**Task requirements**
Every line below between the line holding "At the optB88-vdW level, La3Bi6SbAs2" and the line holding "At the DFT-r2SCAN level, Ga3Al2P3As2", inclusive, should be repeated exactly, and all other lines omitted.

Data entries:
According to DFT-HSE06, AgSbSe [C2/m] (remark: doubtful) has a theoretical energy band gap of 0.29 eV.
At the DFT (LDA) level, As$_4$Cd$_2$SiSn [I$\bar{4}$2m] (remark: without LO-TO splitting) shows a highest Γ-point phonon frequency of 390 cm⁻¹.
According to r2SCAN+D3(BJ), In3GaSe2S2 [R3m] (-1% biaxial strain in the (0001) plane) has a frequency of the lowest Γ-point optical mode (negative values denote imaginary frequencies) of 18.80 cm⁻¹.
At the optB86b-vdW level, BiP$_2$RbZn$_4$ [R$\bar{3}$m] (remark: doubtful: it includes the strain energy of another functional's geometry) shows an enthalpy of formation of -0.18 eV/atom.
At the DFT-HSE06 level, GeS$_2$ [I$\bar{4}$2d] ((110) biaxial strain, ε = -1.2%) shows a frequency of the lowest Γ-point optical mode (negative values denote imaginary frequencies) of 97.22 cm⁻¹.
According to DFT (LDA), CuNi$_4$Y [F$\bar{4}$3m] has an enthalpy of formation of -0.29 eV/atom.
At the DFT (LDA) level, Cd$_2$Pb$_4$S$_3$Se$_3$ [C2/m] (+2.25% [010] uniaxial strain) shows a strain energy of 2.753 meV atom⁻¹ and a uniaxial normal stress (compression negative) of 1.620 GPa.
At the DFT-PBEsol level, Cu$_3$Mn [R$\bar{3}$m] (remark: not the ground state) shows a magnetic moment per atom of 0.86 μB/atom.
According to DFT-r2SCAN, F$_6$FeNb [Fm$\bar{3}$m] (+1% equibiaxial strain in (001), other strain components zero) (remark: doubtful: the cells may be in different spin or electronic states, so their differences needn't come from the stated change) has a D(E) averaged from about 0.2 eV below to about 0.2 eV above E$_F$ of 0.587 states/eV per atom, a largest local spin magnetic moment μ$_{spin}$ of 3.570 Bohr magnetons, a strain energy of -9.321 meV atom⁻¹ and an average in-plane stress (tensile positive) of 0.391 GPa.
According to DFT-r2SCAN, Na2InGaH4 [Amm2] (remark: doubtful: two programs disagree under PBEsol) has an average high-frequency dielectric constant of 6.259 and a polarization-averaged long-wavelength refractive index of 2.502.
According to DFT-PBEsol, AuInPd$_3$Sn [P3m1] has a D(E) averaged from about 0.2 eV below to about 0.2 eV above E$_F$ of 0.406 states/eV per atom, an orientationally averaged unscreened plasma frequency of 6.718 eV, an in-plane Drude plasma frequency of 7.052 eV, a ħω_p,c of 5.993 eV, a ρ × λ (directional average) of 9.413 10⁻¹⁶ Ω m² and an in-plane ρλ product of 8.824 10⁻¹⁶ Ω m².
At the DFT-PBEsol level, N$_2$ScY [Pmm2] shows a ρ of 5.264 g cm⁻³, an average nearest-neighbor distance of 2.295 Å, a cell length a of 3.295 Å, a lattice parameter b of 4.690 Å, a c of 9.913 Å and a mean distance between the yttrium site and the 6 closest atoms of 2.369 Å.
At the RPA@r2SCAN level, BMg$_3$N$_3$ [P4/mmm] (initial space group P4/mmm) shows an enthalpy of formation of -0.97 eV/atom.
When unstrained Ba2V3O9 (P21) is measured, the volume is 14.70 Å³/atom (diffraction). According to r2SCAN+rVV10, Ba2V3O9 [P21] (+1% biaxial strain in the (001) plane) has a volume per atom of 14.7 Å3/atom.
At the optB88-vdW level, AuMnRhTa [I$\bar{4}$m2] (at the lattice parameters of TaRhNiMn) shows a D(E) averaged from about 0.4 eV below to about 0.4 eV above E$_F$ of 0.672 states/eV per atom and a largest local spin magnetic moment μ$_{spin}$ of 2.328 Bohr magnetons.
At the optB88-vdW level, La3Bi6SbAs2 [C2/m] (+0.5% biaxial strain in the (010) plane) shows a D(E) averaged from about 0.4 eV below to about 0.4 eV above E$_F$ of 0.595 states/eV per atom.
At the DFT-HSE06 level, F$_6$KLiPd [P312] shows a theoretical energy band gap of 4.58 eV.
At the DFT-HSE06 level, Cu$_2$GeMgSe$_2$Te$_2$ [Fmm2] shows an enthalpy of formation of -0.50 eV/atom.
At the DFT-r2SCAN level, Ga3Al2P3As2 [Imm2] shows an orientationally averaged effective hole mass (harmonic average) of 0.259 m0.
Experiment gives LiNbO3 (R3c) an optical gap of 3.81 eV (powder, direct allowed Tauc fit, UV-Visible Tauc plot). According to DFT-PBEsol, ferroelectric LiNbO$_3$ [R3c] has a theoretical energy band gap of 3.50 eV.
According to DFT (LDA), CoCu5 [P4/mmm] (on the lattice of CoPt5) has a theoretical energy band gap of 0.00 eV.
According to HSE12, MnNi5P [P4/mmm] has a magnetic moment per atom of 0.95 μB/atom.
According to DFT-PBEsol, GaMgPd$_2$Sr [I$\bar{4}$m2] has an in-plane ρλ product of 11.75 10⁻¹⁶ Ω m², a ρ$_{0λ}$ along c of 17.63 10⁻¹⁶ Ω m², a Poisson's ratio ν$_H$ in the Hill approximation of 0.360, a v$_L$ (polycrystal) of 4.006 km/s, a polycrystalline transverse sound velocity of 1.871 km/s and a Debye temperature Θ$_D$ from the average sound velocity of 229.5 K.
At the HSEsol+SOC level, PtS$_6$SnTi [R3] (+2.4% equibiaxial strain in (0001), other strain components zero) shows a theoretical minimum vertical band gap of 1.581 eV.
According to EAM (force field), Cu$_5$W [R32] (remark: without LO-TO splitting) has a highest Γ-point phonon frequency of 255 cm⁻¹.
At the SevenNet-l3i5 (machine-learned potential) level, Ag$_2$CuW [P4/mmm] shows a volume per atom of 15.4 Å3/atom.
At the rVV10 level, laitakarite (Bi$_4$SSe$_2$) (at 4.5 GPa) (remark: without LO-TO splitting) shows a highest Γ-point phonon frequency of 215 cm⁻¹.
According to PET-OMat-S+D3(BJ) (machine-learned potential), 1T-HfS2 [P-3m1] (+1.5% biaxial strain in the (0001) plane) has a frequency of the lowest Γ-point optical mode (negative values denote imaginary frequencies) of 141.0 cm⁻¹.
At the DFT-PBEsol level, CsKNa2S2 [P4mm] shows a frequency of the lowest Γ-point optical mode (negative values denote imaginary frequencies) of 71.19 cm⁻¹, an average high-frequency dielectric constant of 3.820, a mean κ$_{lat}$ (T = 300 K) of 0.832 W/mK, a phonon thermal conductivity perpendicular to the c-axis at 300 K of 1.002 W/mK, a c-axis phonon thermal conductivity κ$_{ph}$ at T = 300 K of 0.491 W/mK and a direction-averaged lattice contribution to the thermal conductivity at 300 K with every element isotopically pure of 0.832 W/mK.
According to MS1, SnSiO4 [P2221] has a conduction-band effective mass of 0.69 m0.
At the DFT-r2SCAN level, NNb$_2$Ru [P$\bar{6}$m2] shows an in-plane ρλ product of 6.322 10⁻¹⁶ Ω m² and a ρ$_{0λ}$ along c of 15.22 10⁻¹⁶ Ω m².
According to PET-OMat-S (machine-learned potential), In$_7$P$_5$Sb$_2$ [R3m] has a C44 of 19.74 GPa, a Poisson's ratio ν$_H$ in the Hill approximation of 0.292, an empirically predicted hardness H$_V$ of 3.552 GPa, a v$_L$ (polycrystal) of 4.041 km/s, a polycrystalline transverse sound velocity of 2.192 km/s and a Debye temperature Θ$_D$ from the average sound velocity of 236.7 K.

**The completed task**
At the optB88-vdW level, La3Bi6SbAs2 [C2/m] (+0.5% biaxial strain in the (010) plane) shows a D(E) averaged from about 0.4 eV below to about 0.4 eV above E$_F$ of 0.595 states/eV per atom.
At the DFT-HSE06 level, F$_6$KLiPd [P312] shows a theoretical energy band gap of 4.58 eV.
At the DFT-HSE06 level, Cu$_2$GeMgSe$_2$Te$_2$ [Fmm2] shows an enthalpy of formation of -0.50 eV/atom.
At the DFT-r2SCAN level, Ga3Al2P3As2 [Imm2] shows an orientationally averaged effective hole mass (harmonic average) of 0.259 m0.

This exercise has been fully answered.